Assigned task:
From the entries below, return exactly the lines beginning at the one that contains "O 5.42 12.815 4.332" and ending at the one that contains "In 5.226 1.309 7.752", both of them included, and only those lines.

**********

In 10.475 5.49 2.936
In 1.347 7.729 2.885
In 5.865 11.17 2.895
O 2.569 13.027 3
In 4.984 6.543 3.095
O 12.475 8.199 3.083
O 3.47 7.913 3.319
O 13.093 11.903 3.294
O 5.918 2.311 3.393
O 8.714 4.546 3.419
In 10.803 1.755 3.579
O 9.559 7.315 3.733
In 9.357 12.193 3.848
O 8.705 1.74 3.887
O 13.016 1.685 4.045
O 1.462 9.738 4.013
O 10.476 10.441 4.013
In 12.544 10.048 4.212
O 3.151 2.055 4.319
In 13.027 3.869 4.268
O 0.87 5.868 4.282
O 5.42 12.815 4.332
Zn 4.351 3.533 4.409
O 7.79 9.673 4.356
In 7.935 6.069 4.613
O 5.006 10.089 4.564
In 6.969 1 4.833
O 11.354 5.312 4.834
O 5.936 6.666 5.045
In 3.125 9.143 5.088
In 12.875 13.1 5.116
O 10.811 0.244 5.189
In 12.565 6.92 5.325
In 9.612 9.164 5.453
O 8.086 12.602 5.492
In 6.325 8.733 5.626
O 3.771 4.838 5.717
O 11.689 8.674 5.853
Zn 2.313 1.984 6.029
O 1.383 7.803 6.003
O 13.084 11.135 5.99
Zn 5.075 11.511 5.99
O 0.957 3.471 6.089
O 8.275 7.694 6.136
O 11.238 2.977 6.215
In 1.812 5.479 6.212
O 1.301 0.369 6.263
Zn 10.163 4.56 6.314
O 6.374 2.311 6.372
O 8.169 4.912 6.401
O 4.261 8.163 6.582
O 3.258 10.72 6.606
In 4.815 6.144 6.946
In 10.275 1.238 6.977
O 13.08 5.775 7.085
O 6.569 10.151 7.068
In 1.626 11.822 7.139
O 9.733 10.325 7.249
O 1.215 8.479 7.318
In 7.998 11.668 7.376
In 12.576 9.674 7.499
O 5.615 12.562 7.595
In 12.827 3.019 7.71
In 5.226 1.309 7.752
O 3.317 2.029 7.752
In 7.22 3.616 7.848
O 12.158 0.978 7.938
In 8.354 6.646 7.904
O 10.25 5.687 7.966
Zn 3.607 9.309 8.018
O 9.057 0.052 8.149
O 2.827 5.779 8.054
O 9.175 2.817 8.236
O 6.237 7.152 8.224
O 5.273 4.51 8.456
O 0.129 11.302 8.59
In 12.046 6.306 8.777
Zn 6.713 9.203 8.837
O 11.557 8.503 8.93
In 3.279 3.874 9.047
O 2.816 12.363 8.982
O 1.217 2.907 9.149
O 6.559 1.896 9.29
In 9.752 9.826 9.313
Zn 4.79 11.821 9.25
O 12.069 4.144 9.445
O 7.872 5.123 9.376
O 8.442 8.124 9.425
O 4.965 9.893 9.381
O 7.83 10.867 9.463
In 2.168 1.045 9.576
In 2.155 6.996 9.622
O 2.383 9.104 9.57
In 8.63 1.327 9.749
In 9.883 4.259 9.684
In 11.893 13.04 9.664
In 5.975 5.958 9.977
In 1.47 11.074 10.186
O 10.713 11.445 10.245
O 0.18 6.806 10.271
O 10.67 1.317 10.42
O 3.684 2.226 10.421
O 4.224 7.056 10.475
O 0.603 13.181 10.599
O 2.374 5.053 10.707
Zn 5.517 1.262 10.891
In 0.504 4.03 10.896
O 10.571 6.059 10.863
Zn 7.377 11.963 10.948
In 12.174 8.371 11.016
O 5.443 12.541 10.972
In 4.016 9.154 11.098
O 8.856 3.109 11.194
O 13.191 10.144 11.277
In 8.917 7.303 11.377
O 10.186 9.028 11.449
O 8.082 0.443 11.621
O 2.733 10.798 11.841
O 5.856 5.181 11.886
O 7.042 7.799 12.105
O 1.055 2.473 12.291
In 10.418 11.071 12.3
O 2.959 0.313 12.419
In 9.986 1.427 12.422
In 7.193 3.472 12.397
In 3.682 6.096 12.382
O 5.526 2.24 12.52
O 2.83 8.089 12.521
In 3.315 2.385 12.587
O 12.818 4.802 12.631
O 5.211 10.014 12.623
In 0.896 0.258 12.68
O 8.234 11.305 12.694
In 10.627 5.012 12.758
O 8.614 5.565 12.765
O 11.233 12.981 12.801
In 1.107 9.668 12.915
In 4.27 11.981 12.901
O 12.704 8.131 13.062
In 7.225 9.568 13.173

**********

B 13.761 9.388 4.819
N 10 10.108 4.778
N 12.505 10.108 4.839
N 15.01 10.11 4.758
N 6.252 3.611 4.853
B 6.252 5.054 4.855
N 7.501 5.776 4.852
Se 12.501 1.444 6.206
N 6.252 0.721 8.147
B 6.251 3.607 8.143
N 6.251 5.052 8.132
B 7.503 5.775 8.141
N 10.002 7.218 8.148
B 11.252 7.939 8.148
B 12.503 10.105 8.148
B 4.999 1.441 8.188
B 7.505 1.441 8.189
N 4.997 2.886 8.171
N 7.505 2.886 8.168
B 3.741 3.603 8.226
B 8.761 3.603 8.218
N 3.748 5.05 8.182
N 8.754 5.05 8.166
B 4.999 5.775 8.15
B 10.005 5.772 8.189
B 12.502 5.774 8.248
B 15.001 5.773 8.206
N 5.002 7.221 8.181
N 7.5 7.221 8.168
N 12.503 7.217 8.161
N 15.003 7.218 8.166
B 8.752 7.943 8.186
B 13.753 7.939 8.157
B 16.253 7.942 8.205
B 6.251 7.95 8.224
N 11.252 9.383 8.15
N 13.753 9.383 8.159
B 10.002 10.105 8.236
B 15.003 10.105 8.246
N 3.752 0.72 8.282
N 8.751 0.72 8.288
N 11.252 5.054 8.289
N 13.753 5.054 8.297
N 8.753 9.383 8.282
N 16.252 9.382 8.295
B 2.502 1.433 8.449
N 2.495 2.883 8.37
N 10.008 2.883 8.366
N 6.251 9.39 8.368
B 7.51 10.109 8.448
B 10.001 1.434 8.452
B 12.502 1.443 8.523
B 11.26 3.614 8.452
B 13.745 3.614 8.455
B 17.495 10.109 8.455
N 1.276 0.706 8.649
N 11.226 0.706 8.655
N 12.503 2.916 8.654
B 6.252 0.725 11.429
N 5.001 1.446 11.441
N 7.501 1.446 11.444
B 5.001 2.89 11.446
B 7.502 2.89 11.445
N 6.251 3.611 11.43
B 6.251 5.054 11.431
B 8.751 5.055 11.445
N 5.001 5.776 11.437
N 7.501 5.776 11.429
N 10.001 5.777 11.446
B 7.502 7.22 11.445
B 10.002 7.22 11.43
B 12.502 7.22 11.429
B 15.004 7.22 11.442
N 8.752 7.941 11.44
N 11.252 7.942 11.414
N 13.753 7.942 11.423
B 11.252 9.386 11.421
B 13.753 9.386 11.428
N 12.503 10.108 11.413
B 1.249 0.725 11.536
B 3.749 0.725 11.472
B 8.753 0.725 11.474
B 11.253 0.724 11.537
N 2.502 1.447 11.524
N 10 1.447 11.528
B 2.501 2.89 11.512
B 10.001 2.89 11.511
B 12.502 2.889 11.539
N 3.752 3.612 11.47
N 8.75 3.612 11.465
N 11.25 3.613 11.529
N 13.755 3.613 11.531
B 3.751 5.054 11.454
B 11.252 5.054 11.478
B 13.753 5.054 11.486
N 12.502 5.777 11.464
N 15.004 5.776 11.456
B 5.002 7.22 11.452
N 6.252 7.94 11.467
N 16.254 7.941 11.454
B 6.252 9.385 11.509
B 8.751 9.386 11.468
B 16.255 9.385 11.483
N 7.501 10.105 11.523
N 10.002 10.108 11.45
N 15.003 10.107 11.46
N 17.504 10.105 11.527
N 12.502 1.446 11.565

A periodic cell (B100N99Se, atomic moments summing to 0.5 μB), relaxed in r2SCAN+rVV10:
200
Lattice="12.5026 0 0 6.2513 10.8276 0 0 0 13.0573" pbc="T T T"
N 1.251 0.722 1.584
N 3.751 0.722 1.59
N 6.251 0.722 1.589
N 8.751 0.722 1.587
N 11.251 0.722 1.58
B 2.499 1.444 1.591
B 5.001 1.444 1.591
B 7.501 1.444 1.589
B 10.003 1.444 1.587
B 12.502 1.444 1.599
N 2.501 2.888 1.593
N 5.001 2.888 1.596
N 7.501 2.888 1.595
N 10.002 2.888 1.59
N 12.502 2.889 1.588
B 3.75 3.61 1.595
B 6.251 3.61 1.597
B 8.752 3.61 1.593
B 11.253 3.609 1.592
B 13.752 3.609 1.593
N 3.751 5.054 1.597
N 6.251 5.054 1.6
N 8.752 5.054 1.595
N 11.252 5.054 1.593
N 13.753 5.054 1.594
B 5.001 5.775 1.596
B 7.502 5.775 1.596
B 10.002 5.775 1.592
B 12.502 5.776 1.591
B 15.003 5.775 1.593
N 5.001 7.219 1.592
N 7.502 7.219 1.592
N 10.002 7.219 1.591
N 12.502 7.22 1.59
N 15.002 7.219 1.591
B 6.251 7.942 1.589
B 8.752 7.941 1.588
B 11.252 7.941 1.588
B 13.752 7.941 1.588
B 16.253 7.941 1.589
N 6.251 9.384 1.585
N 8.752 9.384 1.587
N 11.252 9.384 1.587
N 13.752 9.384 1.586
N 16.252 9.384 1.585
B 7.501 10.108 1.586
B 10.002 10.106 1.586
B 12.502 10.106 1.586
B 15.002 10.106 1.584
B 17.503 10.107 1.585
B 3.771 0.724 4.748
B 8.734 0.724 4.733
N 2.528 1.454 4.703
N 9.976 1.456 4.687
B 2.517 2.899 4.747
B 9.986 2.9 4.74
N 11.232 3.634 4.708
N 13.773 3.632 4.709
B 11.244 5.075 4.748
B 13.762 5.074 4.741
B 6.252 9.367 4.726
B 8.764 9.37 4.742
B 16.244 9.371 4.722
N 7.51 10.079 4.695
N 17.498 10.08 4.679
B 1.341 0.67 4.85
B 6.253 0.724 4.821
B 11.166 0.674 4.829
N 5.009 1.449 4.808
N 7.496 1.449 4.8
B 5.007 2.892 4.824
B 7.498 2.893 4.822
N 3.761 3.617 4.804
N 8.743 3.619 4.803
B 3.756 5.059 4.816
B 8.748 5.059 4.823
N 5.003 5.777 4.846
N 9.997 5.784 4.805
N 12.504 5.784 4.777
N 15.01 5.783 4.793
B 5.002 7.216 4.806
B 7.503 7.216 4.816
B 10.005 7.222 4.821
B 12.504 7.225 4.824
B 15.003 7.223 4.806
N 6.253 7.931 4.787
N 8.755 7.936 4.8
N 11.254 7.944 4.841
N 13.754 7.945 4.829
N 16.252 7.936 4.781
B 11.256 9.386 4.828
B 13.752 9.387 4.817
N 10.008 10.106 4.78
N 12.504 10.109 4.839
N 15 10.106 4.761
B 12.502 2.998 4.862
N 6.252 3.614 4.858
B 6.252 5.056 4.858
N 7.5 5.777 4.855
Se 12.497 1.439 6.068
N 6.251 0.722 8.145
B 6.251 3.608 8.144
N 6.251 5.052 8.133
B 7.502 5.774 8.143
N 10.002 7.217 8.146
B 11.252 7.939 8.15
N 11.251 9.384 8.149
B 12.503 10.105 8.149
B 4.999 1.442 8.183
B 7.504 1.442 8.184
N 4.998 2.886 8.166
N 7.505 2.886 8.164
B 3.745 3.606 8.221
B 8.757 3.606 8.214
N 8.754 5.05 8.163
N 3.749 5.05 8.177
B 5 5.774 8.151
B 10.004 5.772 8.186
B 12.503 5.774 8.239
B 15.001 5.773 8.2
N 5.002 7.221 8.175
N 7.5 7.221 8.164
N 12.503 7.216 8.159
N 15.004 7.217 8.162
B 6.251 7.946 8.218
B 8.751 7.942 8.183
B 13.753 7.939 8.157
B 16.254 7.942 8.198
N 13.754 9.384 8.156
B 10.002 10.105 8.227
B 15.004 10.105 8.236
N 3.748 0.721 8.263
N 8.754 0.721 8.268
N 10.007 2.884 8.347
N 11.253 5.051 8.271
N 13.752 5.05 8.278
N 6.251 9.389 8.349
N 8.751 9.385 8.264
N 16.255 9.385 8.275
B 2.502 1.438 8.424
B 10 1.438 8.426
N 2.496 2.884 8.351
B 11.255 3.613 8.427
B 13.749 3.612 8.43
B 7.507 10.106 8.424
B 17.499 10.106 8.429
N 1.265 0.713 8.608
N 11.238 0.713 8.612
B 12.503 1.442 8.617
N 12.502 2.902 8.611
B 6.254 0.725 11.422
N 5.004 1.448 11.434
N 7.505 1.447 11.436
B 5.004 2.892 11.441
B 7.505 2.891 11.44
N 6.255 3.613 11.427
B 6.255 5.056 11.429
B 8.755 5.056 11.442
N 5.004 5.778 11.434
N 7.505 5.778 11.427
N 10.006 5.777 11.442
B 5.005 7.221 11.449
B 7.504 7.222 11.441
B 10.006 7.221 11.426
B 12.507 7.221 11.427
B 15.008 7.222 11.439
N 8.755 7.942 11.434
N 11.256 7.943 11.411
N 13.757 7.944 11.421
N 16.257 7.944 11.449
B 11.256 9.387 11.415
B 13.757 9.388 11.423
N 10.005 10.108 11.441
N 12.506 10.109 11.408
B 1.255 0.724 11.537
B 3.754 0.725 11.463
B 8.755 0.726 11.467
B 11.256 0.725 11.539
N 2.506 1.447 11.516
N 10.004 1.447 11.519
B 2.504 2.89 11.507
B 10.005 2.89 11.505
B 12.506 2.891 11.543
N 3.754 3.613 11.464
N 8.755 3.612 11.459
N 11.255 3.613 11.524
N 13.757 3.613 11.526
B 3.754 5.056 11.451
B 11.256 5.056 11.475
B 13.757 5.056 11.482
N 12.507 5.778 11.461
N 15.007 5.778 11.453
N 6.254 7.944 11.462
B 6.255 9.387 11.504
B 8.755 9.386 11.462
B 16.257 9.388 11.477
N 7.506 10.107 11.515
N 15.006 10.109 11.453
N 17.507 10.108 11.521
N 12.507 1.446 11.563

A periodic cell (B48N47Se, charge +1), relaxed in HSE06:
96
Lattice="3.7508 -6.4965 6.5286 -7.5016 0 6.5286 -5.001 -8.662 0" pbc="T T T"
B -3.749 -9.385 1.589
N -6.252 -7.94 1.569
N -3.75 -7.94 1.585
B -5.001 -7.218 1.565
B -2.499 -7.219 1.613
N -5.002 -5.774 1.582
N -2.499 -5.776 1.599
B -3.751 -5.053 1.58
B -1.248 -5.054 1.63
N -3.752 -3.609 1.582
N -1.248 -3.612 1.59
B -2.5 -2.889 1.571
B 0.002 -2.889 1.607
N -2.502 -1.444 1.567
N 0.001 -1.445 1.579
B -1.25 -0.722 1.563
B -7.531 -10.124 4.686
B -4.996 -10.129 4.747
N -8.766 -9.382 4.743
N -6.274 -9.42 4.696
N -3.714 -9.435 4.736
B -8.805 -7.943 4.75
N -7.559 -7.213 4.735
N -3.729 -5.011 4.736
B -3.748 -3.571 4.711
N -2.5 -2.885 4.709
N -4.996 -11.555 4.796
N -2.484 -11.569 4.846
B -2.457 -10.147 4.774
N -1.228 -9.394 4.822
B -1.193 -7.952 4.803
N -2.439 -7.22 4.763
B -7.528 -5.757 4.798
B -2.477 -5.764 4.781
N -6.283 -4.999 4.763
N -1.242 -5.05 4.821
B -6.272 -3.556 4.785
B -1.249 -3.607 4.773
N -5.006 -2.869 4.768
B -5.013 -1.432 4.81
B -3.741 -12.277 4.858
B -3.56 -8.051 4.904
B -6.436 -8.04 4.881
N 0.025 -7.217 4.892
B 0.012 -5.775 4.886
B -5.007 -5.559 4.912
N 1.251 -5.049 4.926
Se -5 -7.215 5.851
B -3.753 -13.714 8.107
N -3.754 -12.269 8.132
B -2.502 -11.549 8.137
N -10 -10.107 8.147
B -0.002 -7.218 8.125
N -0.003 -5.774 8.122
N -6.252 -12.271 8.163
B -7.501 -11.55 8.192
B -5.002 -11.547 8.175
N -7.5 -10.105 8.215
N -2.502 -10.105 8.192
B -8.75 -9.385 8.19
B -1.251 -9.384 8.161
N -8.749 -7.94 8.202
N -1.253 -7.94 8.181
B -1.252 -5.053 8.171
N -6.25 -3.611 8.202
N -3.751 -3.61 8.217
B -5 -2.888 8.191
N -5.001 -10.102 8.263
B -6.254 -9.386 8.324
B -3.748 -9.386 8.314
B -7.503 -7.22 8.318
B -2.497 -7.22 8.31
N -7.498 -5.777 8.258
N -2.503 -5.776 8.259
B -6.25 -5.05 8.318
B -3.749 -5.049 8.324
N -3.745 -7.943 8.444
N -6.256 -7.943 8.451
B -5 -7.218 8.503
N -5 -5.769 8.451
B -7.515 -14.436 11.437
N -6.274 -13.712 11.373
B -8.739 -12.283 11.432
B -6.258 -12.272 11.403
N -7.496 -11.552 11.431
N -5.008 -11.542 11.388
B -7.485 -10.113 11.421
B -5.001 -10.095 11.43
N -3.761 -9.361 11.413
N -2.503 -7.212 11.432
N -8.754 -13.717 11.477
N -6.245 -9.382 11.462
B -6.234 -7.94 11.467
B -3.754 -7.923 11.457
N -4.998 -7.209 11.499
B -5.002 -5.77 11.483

**********

Reply:
O 5.42 12.815 4.332
Zn 4.351 3.533 4.409
O 7.79 9.673 4.356
In 7.935 6.069 4.613
O 5.006 10.089 4.564
In 6.969 1 4.833
O 11.354 5.312 4.834
O 5.936 6.666 5.045
In 3.125 9.143 5.088
In 12.875 13.1 5.116
O 10.811 0.244 5.189
In 12.565 6.92 5.325
In 9.612 9.164 5.453
O 8.086 12.602 5.492
In 6.325 8.733 5.626
O 3.771 4.838 5.717
O 11.689 8.674 5.853
Zn 2.313 1.984 6.029
O 1.383 7.803 6.003
O 13.084 11.135 5.99
Zn 5.075 11.511 5.99
O 0.957 3.471 6.089
O 8.275 7.694 6.136
O 11.238 2.977 6.215
In 1.812 5.479 6.212
O 1.301 0.369 6.263
Zn 10.163 4.56 6.314
O 6.374 2.311 6.372
O 8.169 4.912 6.401
O 4.261 8.163 6.582
O 3.258 10.72 6.606
In 4.815 6.144 6.946
In 10.275 1.238 6.977
O 13.08 5.775 7.085
O 6.569 10.151 7.068
In 1.626 11.822 7.139
O 9.733 10.325 7.249
O 1.215 8.479 7.318
In 7.998 11.668 7.376
In 12.576 9.674 7.499
O 5.615 12.562 7.595
In 12.827 3.019 7.71
In 5.226 1.309 7.752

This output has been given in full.